Does anyone know how the budget shortfall will affect special education services? I have always heard that special ed is a separate budget, but as a parent of a special ed student, I am curious if anyone knows for sure. |
I am wondering about that myself, but I guess few people with kids with special needs in DCPS actually read on DCUM. |
This is OP. I think you are right, I posted the same in the special needs section but no response there either. Maybe readers there have younger kids or are in different school districts . . . |
There really is no budget for special education. It is all a guestimate. When a vendor provides a bill to the city for special ed, regardless of whether the service was actually provided, the city must make the payment within fifteen days. What ever the cost for special education, the city must come up with the difference. Since special education is federally mandated, the state cannot basically claim a shortfall and argue that monies have to be reduced from other services for special education. Special education is a huge expense for DC government.
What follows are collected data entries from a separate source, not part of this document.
DFT results

Compound	Space group	Theory	Result	measured
NaFeBr3	Ama2, no. 40	DFT-HSE06	calculated direct gap Eg^dir 3.75 eV	-
C5H13NO	P2_12_12_1, no. 19	DFT-HSE06	calculated direct gap Eg^dir 7.05 eV; calculated band gap including spin-orbit coupling 6.99 eV	-
high-pressure hexagonal lithium carbonate	-	DFT-HSE06	calculated direct gap Eg^dir 6.32 eV; calculated band gap including spin-orbit coupling 5.79 eV	Li2CO3 (C2/c): optical gap = 7.5 eV (roughly, between 7.1 and 7.6 eV by the onset's assumed shape, at 295 K, by reflection electron energy loss spectroscopy)
RbPuO(PO4)	C2/c, no. 15	DFT-HSE06	calculated direct gap Eg^dir 2.71 eV	-
BaLa2PtO5	P4/mbm, no. 127	GW (G0W0@r2SCAN)	calculated direct gap Eg^dir 4.24 eV; QP renormalization factor Z_VBM 0.76; renormalisation factor Z at the conduction-band minimum 0.82; calculated band gap including spin-orbit coupling 3.83 eV; calculated smallest direct gap including spin–orbit coupling (SOC) 3.97 eV	-
Sr4Ti3Nb2O15	R-3m	DFT-HSE06	calculated direct gap Eg^dir 3.19 eV; calculated band gap including spin-orbit coupling 3.10 eV	-
GdAl3(BO3)4	R32	DFT-HSE06	calculated direct gap Eg^dir 7.28 eV	optical gap = 7.08 eV (UV transmission cut-off edge)
CsLaSeS	R3m	DFT-HSE06	calculated direct gap Eg^dir 3.35 eV; calculated band gap including spin-orbit coupling 2.91 eV; calculated smallest direct gap including spin–orbit coupling (SOC) 3.22 eV	-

Computed values

[r2SCAN+rVV10] HgBa2TeO6 [R-3]: magnetic moment per atom = 0.00 μB per atom
[DFT (r2SCAN)] RbMgGaF6 [F-43m]: magnetic moment per atom = 0.00 μB per atom
[DFT (r2SCAN)] Ga3Al2P5 [Cmc21]: magnetic moment per atom = 0.00 μB per atom
[DFT (r2SCAN)] Ni5V [C2/m] (remark: the magnetic order is undecided): magnetic moment per atom = 0.29 μB per atom
[DFT (r2SCAN)] PbTl2Pd9 [P4/mmm]: magnetic moment per atom = 0.00 μB per atom
[DFT (r2SCAN)] Fe2USi2 [I4/mmm]: magnetic moment per atom = 0.43 μB per atom
[DFT (r2SCAN)] Pt2RhNi2 [P4/m]: magnetic moment per atom = 0.71 μB per atom
[DFT (r2SCAN)] Ga2MgCaC6 [P6mm]: magnetic moment per atom = 0.00 μB per atom
[DFT (r2SCAN)] Ru4LuB4 [I4_1/acd]: magnetic moment per atom = 0.00 μB per atom
[DFT (r2SCAN)] Al3Pt [P6_3/mmc]: magnetic moment per atom = 0.00 μB per atom
[DFT (r2SCAN)] V2Si2O9 [Cm]: magnetic moment per atom = 0.00 μB per atom
[DFT (r2SCAN)] ThCo2GaGe [I4mm]: magnetic moment per atom = 0.00 μB per atom
[r2SCAN+rVV10] Ga3HgTe2 [P3m1]: magnetic moment per atom = 0.00 μB per atom
[DFT (r2SCAN)] chalcopyrite-type NaPN2: magnetic moment per atom = 0.00 μB per atom
[r2SCAN+rVV10] ScBa3Te2S3 [P6_3/mcm]: magnetic moment per atom = 0.00 μB per atom
[r2SCAN+rVV10] Pt2Ba2SiI2 [I4/mmm]: magnetic moment per atom = 0.00 μB per atom
[DFT (r2SCAN)] PbBiO5P [P-1]: magnetic moment per atom = 0.00 μB per atom
[hybrid DFT (HSE06)] BiTl [Pm-3m]: magnetic moment per atom = 0.00 μB per atom
[DFT (r2SCAN)] GaFrF4 [I4_1/a]: magnetic moment per atom = 0.00 μB per atom
[DFT (r2SCAN)] AlSrNaTeO6 [I-4]: magnetic moment per atom = 0.00 μB per atom
[DFT (r2SCAN)] NaBH4 (sodium borohydride) [P4_2/nmc]: magnetic moment per atom = 0.00 μB per atom
[DFT-PBEsol] PtIrHo2 [P4/mmm] (remark: 4f moments left out): magnetic moment per atom = 0.00 μB per atom
[DFT (r2SCAN)] ErKS2 [R-3m] (remark: 4f moments left out): magnetic moment per atom = 0.00 μB per atom
[DFT (r2SCAN)] RbNa2VO4 [I-42m]: magnetic moment per atom = 0.00 μB per atom
[vdW-DF-cx] Ac2TlI2 [P-3m1]: magnetic moment per atom = 0.00 μB per atom
[r2SCAN+rVV10] ZrHfYb2Sb2 [P-4m2]: magnetic moment per atom = 0.00 μB per atom
[r2SCAN+D4] ThSbCl [P4/nmm]: magnetic moment per atom = 0.00 μB per atom
[DFT-PBE] cubic Laves phase Mg2Pr (remark: 4f moments left out): magnetic moment per atom = 0.00 μB per atom
[DFT (r2SCAN)] InBiBa2O6 [Fm-3m]: magnetic moment per atom = 0.00 μB per atom
[r2SCANh] KPbBiF6 [P-6]: magnetic moment per atom = 0.00 μB per atom
[r2SCAN+rVV10] Cu2ThGe2 [I4/mmm]: magnetic moment per atom = 0.00 μB per atom
[r2SCAN+rVV10] AlTl2LiF6 [Fm-3m]: magnetic moment per atom = 0.00 μB per atom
zero-bias MIM junction of FE Hf$_{0.5}$Zr$_{0.5}$O$_{2}$(001) (Pca2_1) with W(110) on both sides, 8 cation planes thick, ordered alloy, bcc W strained to fit the film, abrupt single-domain model, polarization counted from cubic fluorite, with 1/2 O added and 1/2 H added for each outermost cation at its top interface, at the bottom electrode
functional: LDA on r2SCAN+rVV10 geometries
remark: the same calculation in r2SCAN+rVV10 missed its lab check; includes any change in the interface's bonding
electron barrier change ΔΦ$_{n}$ upon polarization switching (away from the electrode minus toward it): -0.29 eV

Simulation summary

## IrAc2Te (R-3m), 193Ir Mössbauer spectrum
r²SCAN+rVV10 results
δ(Ir) relative to metallic Ir: 3.28 mm/s

## ZrCoAl3 (Pnma)
DFT-r2SCAN results
magnetization M: 0.0 μB/atom

## Ba2PtBi3 (Fmmm)
r²SCAN+rVV10 results
calculated bandgap energy: 0.0 eV

## Al4RhNiSc2 (Amm2)
DFT-r2SCAN results
interband part of Im ε(ω) at a photon energy of 0.5 eV: 57
interband part of Im ε(ω) at a photon energy of 0.75 eV: 34
interband part of Im ε(ω) at a photon energy of 1 eV: 28
interband part of Im ε(ω) at a photon energy of 1.25 eV: 29
interband part of Im ε(ω) at a photon energy of 1.5 eV: 25
interband part of Im ε(ω) at a photon energy of 2 eV: 16

## MoPbCl6 (C2/c)
r²SCAN+U+rVV10 results
dNN(Mo–Cl): 2.36 Å
dNN(Pb–Cl): 3.01 Å

## PdTi2HfN (P4/mmm)
DFT-r2SCAN results
Hf 5d electron count per atom (filled states): 2.8
centre of gravity of the occupied Hf 5d states with respect to the Fermi energy: -2.60 eV
Ti 3d electron count per atom (filled states): 2.7
centre of gravity of the occupied Ti 3d states with respect to the Fermi energy: -1.97 eV
Pd 4d electron count per atom (filled states): 9.1
centre of gravity of the occupied Pd 4d states with respect to the Fermi energy: -3.50 eV

## AuCu14Pt (Amm2)
DFT-r2SCAN results
atomic volume: 12 Å³/atom

## Ag2BaSiSe3S (Cm)
r²SCAN+rVV10 results
Ag-site Vzz: 10.7 ×10²¹ V/m²
electric field gradient asymmetry η at the silver nucleus: 0.02
Ba-site Vzz: -2.49 ×10²¹ V/m²
electric field gradient asymmetry η at the barium nucleus: 0.72
absolute value of eQV_zz/h at the barium nucleus: 14.2 MHz
highest-frequency Ba NQR line: 7.68 MHz

## Ag12ZnAl3 (P4/mmm)
DFT-r2SCAN results
Ag 4d electron count per atom (filled states): 9.8
centre of gravity of the occupied Ag 4d states with respect to the Fermi energy: -5.24 eV
Zn 3d electron count per atom (filled states): 10
centre of gravity of the occupied Zn 3d states with respect to the Fermi energy: -7.73 eV
Al 3p electron count per atom (filled states): 2.6
centre of gravity of the occupied Al 3p states with respect to the Fermi energy: -3.49 eV

## Ru2GdBa3O9 (P6_3/mmc)
DFT-r2SCAN results
elastic constant C11: 206 GPa
elastic constant C12: 79.7 GPa
elastic constant C13: 89.7 GPa
elastic constant C33: 207 GPa
elastic constant C44: 38.0 GPa

## Ga2CuSe3Br (Cm)
r²SCAN+rVV10 results
Cu-site Vzz: 2.49 ×10²¹ V/m²
electric field gradient asymmetry η at the copper nucleus: 0.65
absolute value of eQV_zz/h at the copper nucleus: 13.3 MHz
highest-frequency Cu NQR line: 7.09 MHz
Br-site Vzz: 34.9 ×10²¹ V/m²
electric field gradient asymmetry η at the bromine nucleus: 0.64

## Cu2IrNi (C2/m)
DFT-r2SCAN results
interband part of Im ε(ω) at a photon energy of 3 eV: 13
interband part of Im ε(ω) at a photon energy of 5 eV: 5.3

## In8CuSc2 (P4/mmm)
DFT-r2SCAN results
remark: metallic, and in good metals electrons carry most of the heat
bulk-to-shear modulus ratio: 3.32
longitudinal wave velocity: 3.57 km s⁻¹
sound velocity vT (shear mode): 1.65 km s⁻¹
mean acoustic wave velocity: 1.86 km s⁻¹
Debye temperature θD: 197 K
κL,min: 0.48 W/(m·K)

## RhLiNa2Cl6 (R3)
DFT-r2SCAN results
electron effective mass in the ab plane: 13 m₀
electron effective mass along c: 11 m₀

## PuAcLi2F8 (I-4)
r²SCAN shifted to the HSE06 gap results
direct-transition absorption onset at α = 1 × 10⁴ cm⁻¹: 4.21 eV
calculated optical absorption onset relative to Eg: 0.50 eV
direct-transition absorption onset at α = 10 × 10⁴ cm⁻¹: 6.85 eV
direct absorption coefficient at 589 nm: 0.00 per μm
limiting efficiency of a 0.5-micrometre-thick solar cell based on the direct absorption spectrum: 0.1 %

## AgSr2N (R-3m)
r²SCAN+rVV10 results
N-site Vzz: 1.04 ×10²¹ V/m²
electric field gradient asymmetry η at the nitrogen nucleus: 0.00
absolute value of eQV_zz/h at the nitrogen nucleus: 0.513 MHz
highest-frequency N NQR line: 0.385 MHz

First-principles data

ZrK2SiO5 (space group Pnma, #62) by evGW0 -> calculated band gap 6.85 eV
BeP2O6 (space group P21/c) by DFT (r2SCAN) -> volume 11.6 Å³/atom; vs experimental value: volume = 11.51 Å³/atom (diffraction)
Tl2HgSb2Te5 (space group Cm) by r²SCAN+rVV10 -> energy of formation -0.21 eV/atom
FeNaOF2 (space group Pna2_1, #33) by r²SCAN+U -> largest atomic moment 3.79 μB, magnetisation 0.00 T, lead of parallel spins over the best other order -256 meV per magnetic atom
osmium monoboride (OsB) (space group P-6m2, #187) by DFT (r2SCAN) -> bulk modulus 374 GPa; vs experimental value: bulk modulus = 431 GPa (powder)
manganese diboride (MnB2) (space group P6/mmm, #191), spin-restricted by DFT (r2SCAN) -> density 5.78 g/cm³, cohesive energy 5.18 eV/atom, states at Fermi level 1.47 per eV per atom; vs experimental value: MnB2 (P6/mmm): density = 5.37 g/cm³ (X-ray density)
PbK2I4 (space group I4/mmm, #139) by DFT (r2SCAN) -> calculated least direct gap 2.41 eV
Cr2OBr2 (space group Fddd, #70) by a study of an altermagnet's splitting in HSE06 (with r²SCAN+rVV10's k-mesh correction) -> mean altermagnetic splitting in HSE06 0.067 eV
sodium alanate (NaAlH4) (space group Cmcm, #63) by hybrid DFT (HSE06) -> calculated band gap 3.44 eV
PdLa6I10 (space group P-3m1, #164) by r²SCAN+rVV10 (remark: the magnetic order is undecided) -> net moment 0.00 μB/atom
Mg3B2N4 (space group Ibam, #72) by DFT (r2SCAN) -> volume 14.5 Å³/atom
Na2Be2Si3O9 (space group Pnma) by DFT (r2SCAN) -> volume 11.8 Å³/atom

The transportation portion alone cost the city almost 100,000,000 dollars. Other city services are reduced, including DCPS non-special education, but never special education. Providers of special education to DC students have no worries. Well, not until DCPS can provide special eduction services in DCPS. |
There are still children receiving special ed services in their neighborhood DCPS schools. It is the services to these children that I am asking about. The services my child receives are for the most part provided by DCPS faculty and staff. My question is, and seems like you had an answer somewhere in there, can their services be reduced? It sounds like the answer is no. Some children really need these services, whether in their local dcps or private school. |
If DCPS reduce those services to your special need child, then DCPS will have to pay another educator to provide those services at a greater cost (privates). So, I doubt DCPS will reduce your child's services. I think your child will be fine. Sorry, that is the best information I can give you. |
Does your child have an IEP? And if so, does that IEP include specialized services (such as speech, OT, etc.)?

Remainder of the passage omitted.